Johnston said sea conditions had been favorable and when the vessel was initially sighted on Wednesday “nothing about [the passengers’] demeanour suggested that this boat was in distress.”
He added that Indonesia’s maritime authority BASARNAS was “certainly aware of the incident” but was caught up with a number of other vessels closer to the Indonesian coastline.
HMAS Warramunga had also been diverted to assist another suspected people-smuggling boat off Christmas Island, which issued a distress call to Australian police overnight, Clare said.
Hundreds of refugees have died in asylum-seeker boat accidents on the perilous sea journey from Indonesia to Australia in recent years, the latest in March when a boat carrying 95 capsized, killing two people including a small child.

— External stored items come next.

| Crystal | System | Functional | Remark | Result |
|---|---|---|---|---|
| elementary step CCHCHC(O)CHC* + * → CCHCHCCHC* + O* on Rh(111) | - | harmonic transition-state theory on r2SCAN+rVV10//rev-vdW-DF2 | the same calculation in rev-vdW-DF2 missed its lab check on barriers; the slab's lower magnetic state isn't used | log10(k1/s⁻¹), forward step, T = 200 °C 2.0; log10(k1/s⁻¹), forward step, T = 300 °C 4.0; log10(k1/s⁻¹), forward step, T = 400 °C 5.4; log10(k_rev/s⁻¹) at 300 °C, per site at unit coverages 0.5 |
| reaction Ru(EtCp)(dmpd)* → Ru(cyclo[C(CHCH3)CHCHCHCH])(dmpd)* + H* on Ru(0001) precovered with 5.0 O per nm² | 1.59 nm² cell, dmpd: 2,4-dimethylpentadienyl | harmonic transition-state theory on RPBE//rev-vdW-DF2 | the barrier may be too high, as the path starts above the reactants' lowest state; may be too fast, as any rise to the separated fragments isn't counted; the reactant is unbound in this method, so this means little | log10(k1/s⁻¹), forward step, T = 200 °C 1.2; log10(k1/s⁻¹), forward step, T = 300 °C 3.1; log10(k1/s⁻¹), forward step, T = 400 °C 4.5 |
| reaction MoCp2Cl2* + B* → MoCp2Cl* + BCl* on Mo(110) | - | harmonic transition-state theory on r2SCAN+rVV10//rev-vdW-DF2 | the same calculation in rev-vdW-DF2 missed its lab check on barriers; the barrier may be far too high, as the path may not begin at the reactant's lowest pose | log10 of the forward rate constant in s⁻¹ at 200 °C, per site at unit coverages -5.9; log10 of the forward rate constant in s⁻¹ at 300 °C, per site at unit coverages -2.6; log10 of the forward rate constant in s⁻¹ at 400 °C, per site at unit coverages -0.2; log10(k_rev/s⁻¹) at 300 °C, per site at unit coverages -25.9 |
| reaction Ni(tmeda)* + O* → Ni(CH3N(CH3)CH2CHN(CH3)CH3)* + OH* on Ni(111) | tmeda: tetramethylethylenediamine | harmonic transition-state theory on r2SCAN+rVV10//rev-vdW-DF2 | the same calculation in rev-vdW-DF2 missed its lab check on barriers; a lower minimum lies just before the saddle | log10 of the forward rate constant in s⁻¹ at 200 °C, per site at unit coverages -0.6; log10 of the forward rate constant in s⁻¹ at 300 °C, per site at unit coverages 1.8; log10 of the forward rate constant in s⁻¹ at 400 °C, per site at unit coverages 3.5 |
| bond-breaking step C2H4* → CH2CH* + hydrogen adatom on iridium (111) with a preadsorbed CH density of 7.8 nm⁻² | simulation cell of 1.03 nm² in the surface plane | harmonic transition-state theory on r2SCAN+rVV10//rev-vdW-DF2 | the same calculation in rev-vdW-DF2 missed its lab check on clean surfaces' barriers | log10(k1/s⁻¹), forward step, T = 200 °C 9.1; log10(k1/s⁻¹), forward step, T = 300 °C 9.8; log10(k1/s⁻¹), forward step, T = 400 °C 10.2; log10(k_rev/s⁻¹) at 300 °C, per site at unit coverages 8.7 |
| the reaction Al(acac)I* → AlI* + acac* on Al/Rh-terminated RhAl(110) | acac: acetylacetonate | harmonic transition-state theory on r2SCAN+rVV10//rev-vdW-DF2 | the same calculation in rev-vdW-DF2 missed its lab check on barriers; a pose with a barely broken bond is lower | log10(k1/s⁻¹), forward step, T = 200 °C -7.1; log10(k1/s⁻¹), forward step, T = 300 °C -3.6; log10(k1/s⁻¹), forward step, T = 400 °C -1.1 |
| the reaction cyclo[CH2CH2CH2CHCH]* → cyclo[CH2CH2CHCHCH]* + H* on Si-terminated hexagonal MoSi2(10-11) | - | harmonic transition-state theory on RPBE//rev-vdW-DF2 | a much lower path may exist | log10(k1/s⁻¹), forward step, T = 200 °C -2.2; log10(k1/s⁻¹), forward step, T = 300 °C 0.6; log10(k1/s⁻¹), forward step, T = 400 °C 2.6; log10(k_rev/s⁻¹) at 300 °C, per site at unit coverages 8.8; log10 of the reactive uptake coefficient per gas-surface collision at T = 300 °C -13.5 |
| cleavage of hydrogen from surface-bound SiH2Br2, with SiHBr2 and H both staying adsorbed, on tetragonal WSi2(112) terminated by silicon | - | harmonic transition-state theory on rev-vdW-DF2 | this method missed its lab check on barriers | log10(k1/s⁻¹), forward step, T = 200 °C 6.9; log10(k1/s⁻¹), forward step, T = 300 °C 7.8; log10(k1/s⁻¹), forward step, T = 400 °C 8.5; log10(k_rev/s⁻¹) at 300 °C, per site at unit coverages -3.1; log10 of the reactive uptake coefficient per gas-surface collision at T = 300 °C -4.8 |
| TaNI* decomposition to TaI* + N* on the N termination of ε-TaN(10-11) | - | harmonic transition-state theory on optB88-vdW//rev-vdW-DF2 | the same calculation in rev-vdW-DF2 missed its lab check on barriers; the saddle has no imaginary mode on a rigid slab | log10(k1/s⁻¹), forward step, T = 200 °C -1.1; log10(k1/s⁻¹), forward step, T = 300 °C 1.3; log10(k1/s⁻¹), forward step, T = 400 °C 3.1; log10(k_rev/s⁻¹) at 300 °C, per site at unit coverages 8.9 |
| the reaction CH3CH(CH3)CH3* → CH3CH(CH2)CH3* + H* on Al-terminated RuAl(100) | - | harmonic transition-state theory on r2SCAN+rVV10//rev-vdW-DF2 | the same calculation in rev-vdW-DF2 missed its lab check on barriers | log10(k1/s⁻¹), forward step, T = 200 °C -2.6; log10(k1/s⁻¹), forward step, T = 300 °C -0.1; log10(k1/s⁻¹), forward step, T = 400 °C 1.6; log10(k_rev/s⁻¹) at 300 °C, per site at unit coverages 2.6; log10 of the reactive uptake coefficient per gas-surface collision at T = 300 °C -12.1 |
| the reaction Al(CH3)2Cl* → Al(CH3)Cl* + CH3* on Al/Ni-terminated NiAl(110) precovered with 12.8 Al per nm² | 0.94 nm² cell | harmonic transition-state theory on rev-vdW-DF2 | this method missed its lab check on clean surfaces' barriers; may be too fast, as any rise to the separated fragments isn't counted | log10(k1/s⁻¹), forward step, T = 200 °C 11.0; log10(k1/s⁻¹), forward step, T = 300 °C 11.2; log10(k1/s⁻¹), forward step, T = 400 °C 11.4; log10 of the reactive uptake coefficient per gas-surface collision at T = 300 °C 0.0 |
| the reaction IrH(PF3)4* → Ir(PF3)4* + H* on Si-terminated IrSi(011) (axes b < a < c) | - | harmonic transition-state theory on optB88-vdW//rev-vdW-DF2 | the same calculation in rev-vdW-DF2 missed its lab check on barriers; the barrier may be too low, as DFT didn't follow the whole path | log10(k1/s⁻¹), forward step, T = 200 °C 9.9; log10(k1/s⁻¹), forward step, T = 300 °C 10.4; log10(k1/s⁻¹), forward step, T = 400 °C 10.8; log10(k_rev/s⁻¹) at 300 °C, per site at unit coverages 7.9; log10 of the reactive uptake coefficient per gas-surface collision at T = 300 °C 0.0 |
| step c-[CH2CHCHCHCH2CHCHCH](ad) → c-[CH2CHCHCHCHCHCHCH](ad) + H(ad) on the Si-terminated (011) facet of PtSi (b < a < c) | - | harmonic transition-state theory on r2SCAN+rVV10//rev-vdW-DF2 | the same calculation in rev-vdW-DF2 missed its lab check on barriers | log10(k1/s⁻¹), forward step, T = 200 °C 5.2; log10(k1/s⁻¹), forward step, T = 300 °C 6.5; log10(k1/s⁻¹), forward step, T = 400 °C 7.4; log10(k_rev/s⁻¹) at 300 °C, per site at unit coverages 6.4 |
| elementary step SiH3N(CH3)2* → SiH2N(CH3)2* + H* at the Ni/Si-terminated (111) surface of NiSi | - | harmonic transition-state theory on optB88-vdW//rev-vdW-DF2 | the same calculation in rev-vdW-DF2 missed its lab check on barriers; the saddle has no imaginary mode on a rigid slab; it probably has a faster way to split; the saddle is mainly another motion than the bond's breaking | log10(k1/s⁻¹), forward step, T = 200 °C 11.0; log10(k1/s⁻¹), forward step, T = 300 °C 11.2; log10(k1/s⁻¹), forward step, T = 400 °C 11.3; log10(k_rev/s⁻¹) at 300 °C, per site at unit coverages 1.9; log10 of the reactive uptake coefficient per gas-surface collision at T = 300 °C 0.0 |
| reaction Mo(N(CH3)2)(NH)* → Mo(HN(CH3)2)N* on Mo/N-terminated β-Mo2N(001) | - | harmonic transition-state theory on optB88-vdW//rev-vdW-DF2 | the same calculation in rev-vdW-DF2 missed its lab check on barriers | log10(k1/s⁻¹), forward step, T = 200 °C -8.8; log10(k1/s⁻¹), forward step, T = 300 °C -4.8; log10(k1/s⁻¹), forward step, T = 400 °C -1.9 |
| the reaction CH3I* → CH3* + I* on Al-terminated γ-TiAl(110) | - | harmonic transition-state theory on RPBE//rev-vdW-DF2 | - | log10(k1/s⁻¹), forward step, T = 200 °C 4.9; log10(k1/s⁻¹), forward step, T = 300 °C 6.2; log10(k1/s⁻¹), forward step, T = 400 °C 7.2; log10(k_rev/s⁻¹) at 300 °C, per site at unit coverages -3.6; log10 of the reactive uptake coefficient per gas-surface collision at T = 300 °C -8.9 |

Another vessel disappeared without a trace in the Sunda Strait in April with 72 on board and there were fears of a further sinking last month when 28 life jackets washed up on the Cocos Islands in the Indian Ocean.
Australia is struggling with a record influx of asylum-seekers arriving by boat from Indonesia and Sri Lanka, with numbers expected to top 25,000 in the 12 months to June 30 despite punitive policies banishing refugees to the remote Pacific.
It is a sensitive political issue in Australia expected to dominate the campaign ahead of September’s national elections, with the conservative opposition promising tough new measures including towing people-smuggling boats out of Australian waters.
Australian Foreign Minister Bob Carr said Indonesia would never agree to the opposition’s towback plan, describing it as a “fantasy.”